Optimizer and criterion used:

optimizer = optim.Adam(model.parameters())
criterion = nn.BCELoss()
model = model.to(device)
criterion = criterion.to(device)

Training function:

import torchmetrics as tm
metrics = tm.Accuracy()

def train(model, iterator, optimizer, criterion):
    
    #initialize every epoch 
    epoch_loss = 0
    epoch_acc = 0
    
    #set the model in training phase
    model.train()  
    
    for batch in iterator:
        
        #resets the gradients after every batch
        optimizer.zero_grad()   
        
        #retrieve text and no. of words
        text, text_lengths = batch.text   
        
        #convert to 1D tensor
        predictions = model(text, text_lengths).squeeze()  
        
        #compute the loss
        loss = criterion(predictions, batch.label)        
        
        #compute the binary accuracy
        # acc = binary_accuracy(predictions, batch.label)  
        acc = metrics(predictions,batch.label)

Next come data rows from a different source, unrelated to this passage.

formula, space group, case, functional, theoretical band gap [eV], experiment
magnesium tantalum niobium oxide (MgTaNbO₆), P-42₁m, "-3.6% biaxial strain in the (001) plane, other dimensions held", DFT-PBEsol, 2.65, -
Ge2SiN4, Cc, at 8 GPa, HSE06@PBE, 4.52, -
2H-SiC, -, "+1.6% biaxial strain in the (10-10) plane, other dimensions held", PBE+D3, 2.23, "unstrained SiC (2H, P63mc): band gap = 3.3 eV (indirect)"
AlGaAsP, Pm, -3% uniaxial strain along [010], DFT-PBEsol, 0.82, -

formula	symmetry	system	functional	remark	result
polar orthorhombic (Pca21) Hf0.5Zr0.5O2 with Sc on 12.5% of the cation sites and Nb on 12.5% of the cation sites	-	stress-free, one quasi-random Hf12Zr12Sc4Nb4O64 cell, single domain, axis 1 the long one and 3 along the polarization as counted from fluorite	r2SCAN	not checked against measurements	stress-form piezoelectric constant (e33) -1.49 C/m²; stress-form piezoelectric constant (e31) -2.59 C/m²; stress-form piezoelectric constant (e32) -1.95 C/m²; stress-form piezoelectric constant (e15) -0.46 C/m²; stress-form piezoelectric constant (e24) 0.70 C/m²
H-terminated Si(001)-(2×1) under −1.5% biaxial strain	-	reaction H* + H* → H2(g) (recombinative desorption) at neighbouring atoms of two dimers in one row (Si-H and Si-H), 2.29 nm² cell	RPBE//r2SCAN+rVV10	not checked against measurements	net reaction energy to the desorbed, separated products 2.11 eV; ΔE(ads. products), pre-desorption reaction energy 2.13 eV; desorption energy of the volatile product -0.02 eV
NaCl-type AlN with 12.5% Ca and 12.5% Zr substitution on the cation sublattice	-	stress-free, one quasi-random Al36Ca6Zr6N48 cell	PBEsol	the same calculation in HSE06 missed its lab check	computed band gap (counting any defect levels) 1.4 eV
Si2N2O	Cmc21	N on O's site, charge +1, spin 1, about Cs symmetry, nucleus: Si with 1 O at 1.62 Å and 3 N at 1.71 to 1.74 Å, 4.17 Å from the atom with the most spin, mean of 2 alike	r2SCAN on HSE06 geometries	HSE06, which gave the structure, may spread the hole too far; the isotropic part lacks core polarization	²⁹Si Fermi contact term -2.40 MHz; anisotropic ²⁹Si hyperfine constant b (A∥ = a + 2b) -0.37 MHz
gas-phase reaction TiBr4 + H2O2 → Ti(OOH)Br3 + HBr	-	-	PW6B95-D3(BJ)//ωB97X-D3(BJ)	the same calculation in ωB97M-V missed its lab check on transition metals' reaction enthalpies	reaction enthalpy ΔH_r (298 K) -4.1 kJ mol⁻¹
monoclinic HfO2(001) ALD starting surface with 7.6 bridging hydroxyls (OH) per nm²	-	reaction O-H* + TaCl5 → O-TaCl4* + HCl (first ligand exchange), 1.06 nm² cell	HSE06-D3(BJ)//r2SCAN+rVV10	r2SCAN+rVV10 missed its lab check on barriers; a lower path may exist	activation energy from the adsorbed state 0.76 eV; saddle-point energy relative to the separated reactants -1.83 eV; overall activation energy, largest rise from any state to a later one, with desorption included 0.76 eV
the reaction Ir(C2H5)(CO)3* + H* → Ir(CO)3* + C2H6* on Ir(111)	-	-	rev-vdW-DF2	this method puts whole depositions too far uphill; a ligand is bound by another atom than usual	reaction energy for separately adsorbed reactants and products 0.17 eV
glassy In2O3	-	O atom (bonded to 3 In at 2.04 to 2.10 Å) (the 2nd highest in coupling of 3 such), defect-free, quenched sample 1	LAK on r2SCAN geometries	such values missed their lab check; a learned potential made the glass	¹⁷O quadrupole coupling constant (C_Q) 3.42 MHz
amorphous SiO_x network with stoichiometry x = 1.75 (represented by Si40O70)	-	reaction Si-O + HF → Si-F + H-O of one molecule with one Si-O bond, at the bond with the lowest transition state found	rev-vdW-DF2 on r2SCAN+rVV10 geometries	barely checked against measurements; the glass is a bond-switching model; probably about 0.2 eV too low, to judge by coupled cluster on molecules	reaction barrier measured from the molecule's most stable state beside the bond 0.60 eV
amorphous oxide of In and Ga in the atomic ratio 1:1	-	O atom (bonded to 4 In at 2.19 to 2.38 Å), defect-free, quenched sample 3	LAK on r2SCAN geometries	such values missed their lab check; a learned potential made the glass	¹⁷O quadrupole coupling constant (C_Q) -1.28 MHz
clean Pt(111) surface	-	reaction RuCpEt(CO)2 → Ru(C5H5)Et(CO)* + CO* (RuCpEt(CO)2 = dicarbonyl(cyclopentadienyl)(ethyl)ruthenium), 1.07 nm² cell	rev-vdW-DF2//r2SCAN+rVV10	r2SCAN+rVV10 missed its lab check on barriers; its electronic state is in doubt	activation barrier from the adsorbed state 0.35 eV; E_TS − E(separated reactants) -1.79 eV
aqueous Ge-H bond oxidation with AcOOH as the oxidant in the GeH(SiH3)2-H cluster used to model SiGe	-	3 further explicit waters, etchant at 1 mol/L, one-step oxidation	ωB97M-V/C-PCM//B3LYP-D4	this method missed its lab check; the change with temperature is unreliable; B3LYP-D4 and ωB97M-V disagree, so the saddle may be misplaced; probably too high, as this functional overestimates saddles with a long O-O bond; ωB97M-V's barriers for Ge and SiGe are far above those from measured etch rates	log10 of the pseudo-first-order Eyring rate constant per bond in s⁻¹ at 80 °C and 1 mol/L etchant -9.5
atomic O adsorbed on Ru(0001), with a quarter layer of O in hcp hollows (2×2)	-	coverage 0.99 per nm²	RPBE	not checked against measurements; a bond of the surface opens	adsorption energy, negative when adsorption is favourable -4.93 eV; binding energy relative to ½ O2 (negative = more stable than ½ O2) -2.03 eV
Cu2GeS3	Imm2	r2SCAN structure, axes a < c < b	r2SCAN	its Fermi surface is small, so slight doping could change this greatly; it has a gap, or nearly one, in some functional, so may be no metal	ballistic conductance per unit area across the (001) plane 0.00859 ×10¹⁵ S/m²; ballistic conductance per unit area across the (100) plane 0.0172 ×10¹⁵ S/m²; ballistic conductance per unit area across the (010) plane 0.00590 ×10¹⁵ S/m²; ballistic conductance per unit area across the (110) plane 0.0165 ×10¹⁵ S/m²; ballistic conductance per unit area across the (101) plane 0.0149 ×10¹⁵ S/m²; ballistic conductance per unit area across the (011) plane 0.00839 ×10¹⁵ S/m²
InGaZnO4	P2/m	nearest-neighbor Ga_Zn–O_i pair, Ga and Zn ordered in rows, charge -1, on the O site with 2 Ga at 1.89 to 1.90 Å and 2 Zn at 1.99 to 2.34 Å, atom: Zn with 6 O at 1.99 to 2.25 Å, 2.0 Å from the defect	r2SCAN ΔSCF	such values missed their lab check, which had only other elements	Zn 2p core-level shift relative to the perfect crystal -0.74 eV; initial-state component of the zinc 2p XPS chemical shift, referenced to the defect-free host -0.87 eV; final-state relaxation contribution to the Zn 2p BE shift from the perfect-lattice value 0.13 eV
clean Cu(111) surface	-	F atom (bonded to 3 Cu of the surface; one of 2 alike) of reacted F2 (split into 2 × F (on Cu)), coverage 1.14 per nm²	RPBE ΔSCF on r2SCAN+rVV10 geometries	its lab check passed, but had no case like this; other products may be lower	E_B(F 1s) (E_F = 0, calibrated to one experimental line) 683.04 eV
free pair of neutral technetium and palladium atoms	-	lowest electronic state found, head-on collision, by centre-of-mass energy	scalar-relativistic r2SCAN	not checked against measurements; r2SCAN's free Tc atom has a configuration that isn't the lowest in CCSD(T)	minimum approach distance at an energy of 1 eV 1.829 Å; minimum approach distance at an energy of 3 eV 1.752 Å; minimum approach distance at an energy of 10 eV 1.594 Å; minimum approach distance at an energy of 30 eV 1.380 Å; minimum approach distance at an energy of 100 eV 1.135 Å; minimum approach distance at an energy of 300 eV 0.914 Å
COOH on Si-terminated CoSi2(111)	-	-	rev-vdW-DF2	this method missed its lab check	formation energy relative to H2O(g), CH4(g) and H2(g) 1.28 eV
amorphous In-Ga-Zn oxide (In:Ga:Zn = 10:1:1)	-	O atom (bonded to 3 In and 1 Zn; to 2 In and 1 Zn without the defect; 2.65 Å from the defect) at interstitial H (charge -1; as H on metal; nearest metals Zn at 1.8 Å, In at 2.0 Å, In at 2.1 Å, Zn at 3.2 Å and In at 3.3 Å)	HSE06 on r2SCAN geometries	such values missed their lab check; a learned potential made the glass; usually not the lowest form at this charge	¹⁷O quadrupole coupling constant (C_Q) 2.56 MHz
amorphous oxide of Ga and Zn in the atomic ratio 1:1	-	Ga atom (neighbours O at 1.79, 1.83 and 1.85 Å; H at 1.70 Å; nearest metal Ga at 3.00 Å; 1.7 Å from the defect) at an O vacancy holding one H (charge 0; as H on metal; the missing O was bonded to 2 Ga and 1 Zn; nearest metals Ga at 1.6 Å, Ga at 1.9 Å, Zn at 2.5 Å, Zn at 3.0 Å and Zn at 3.3 Å)	r2SCAN	not checked against measurements; a learned potential made the glass; this method's Ga and In couplings were 30 to 70% too small in two measured radicals; the isotropic part lacks core polarization; this form is never the stable one in HSE06	a_iso for ⁶⁹Ga 205 MHz; smallest-magnitude principal value of the ⁶⁹Ga hyperfine tensor 186 MHz; ⁶⁹Ga hyperfine coupling A_yy (intermediate-magnitude principal value) 186 MHz; ⁶⁹Ga hyperfine principal value (largest in magnitude) 244 MHz
Ge (Fd-3m) with Ga on 1.56% of the Ge sites (6.8×10²⁰ cm⁻³)	-	periodic array of neutral dopants, at the undoped r2SCAN lattice, no spin-orbit coupling, conduction band edge taken at L	TASK on r2SCAN geometries	not checked against measurements	VBM position above E_F 0.355 eV; height of the conduction-band minimum (CBM) above the Fermi energy 1.113 eV
amorphous SiO2 with 4.1 OH/nm²	-	reaction Mo(CO)6 → Mo(CO)5* + CO at a full inhibitor layer of HCOOH (bound by HCOOH + OH* → CHO2* + H2O; 4.1 per nm²), 1.45 nm² cell, gas at 10 Pa	transition-state theory on HSE06-D3(BJ)//r2SCAN+rVV10	not checked against measurements; an unconfirmed saddle; one patch of a glass that a learned potential made; the separated products may be too high; the slab has a lower form; with estimated vibrations	log10 of net reaction events per site per second at 150 °C, disregarding competing reactions -10.6; log10 of net reaction events per site per second at 250 °C, disregarding competing reactions -8.5; log10 of net reaction events per site per second at 350 °C, disregarding competing reactions -7.1
diamond-cubic Ge	Fd-3m	interstitial F next to interstitial H, in its lowest form at each charge	DD-r2SCAN	-	P_min (q = 0), lowest principal value of the elastic dipole tensor P_ij (P > 0 for expansion) 7.7 eV; intermediate eigenvalue of the elastic dipole tensor in charge state 0 (positive for lattice expansion) 7.7 eV; largest principal value of the elastic dipole tensor in charge state 0 (positive for lattice expansion) 11.6 eV
zinc-blende BP	F-43m	O on P's site, charge +1, no free-carrier scattering, 1e20 defects/cm³	HSE06 (partly with r2SCAN force constants) + T-matrix and Boltzmann transport	the same calculation in r2SCAN missed its lab check on dopants that give free carriers	lattice thermal conductivity κ_L at 300 K in the mass-only approximation for defect scattering 432 W/(m K); phonon thermal conductivity at 300 K with defect-induced force-constant changes but no mass difference 216 W/(m K)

        #backpropage the loss and compute the gradients
        loss.backward()       
        
        #update the weights
        optimizer.step()      
        
        #loss and accuracy
        epoch_loss  = loss.item()  
        epoch_acc  = acc.item()    
        
    return epoch_loss / len(iterator), epoch_acc / len(iterator)

Full error

---------------------------------------------------------------------------
ValueError                                Traceback (most recent call last)
<ipython-input-60-eeabf5bacadf> in <module>()
      5 
      6     #train the model
----> 7     train_loss, train_acc = train(model, train_iterator, optimizer, criterion)
      8 
      9     #evaluate the model

3 frames
/usr/local/lib/python3.7/dist-packages/torch/nn/functional.py in binary_cross_entropy(input, target, weight, size_average, reduce, reduction)
   2906         raise ValueError(
   2907             "Using a target size ({}) that is different to the input size ({}) is deprecated. "
-> 2908             "Please ensure they have the same size.".format(target.size(), input.size())
   2909         )
   2910 

ValueError: Using a target size (torch.Size([16])) that is different to the input size (torch.Size([16, 2])) is deprecated. Please ensure they have the same size.

CodePudding user response：

What you want is CrossEntropyLoss instead of BCELoss.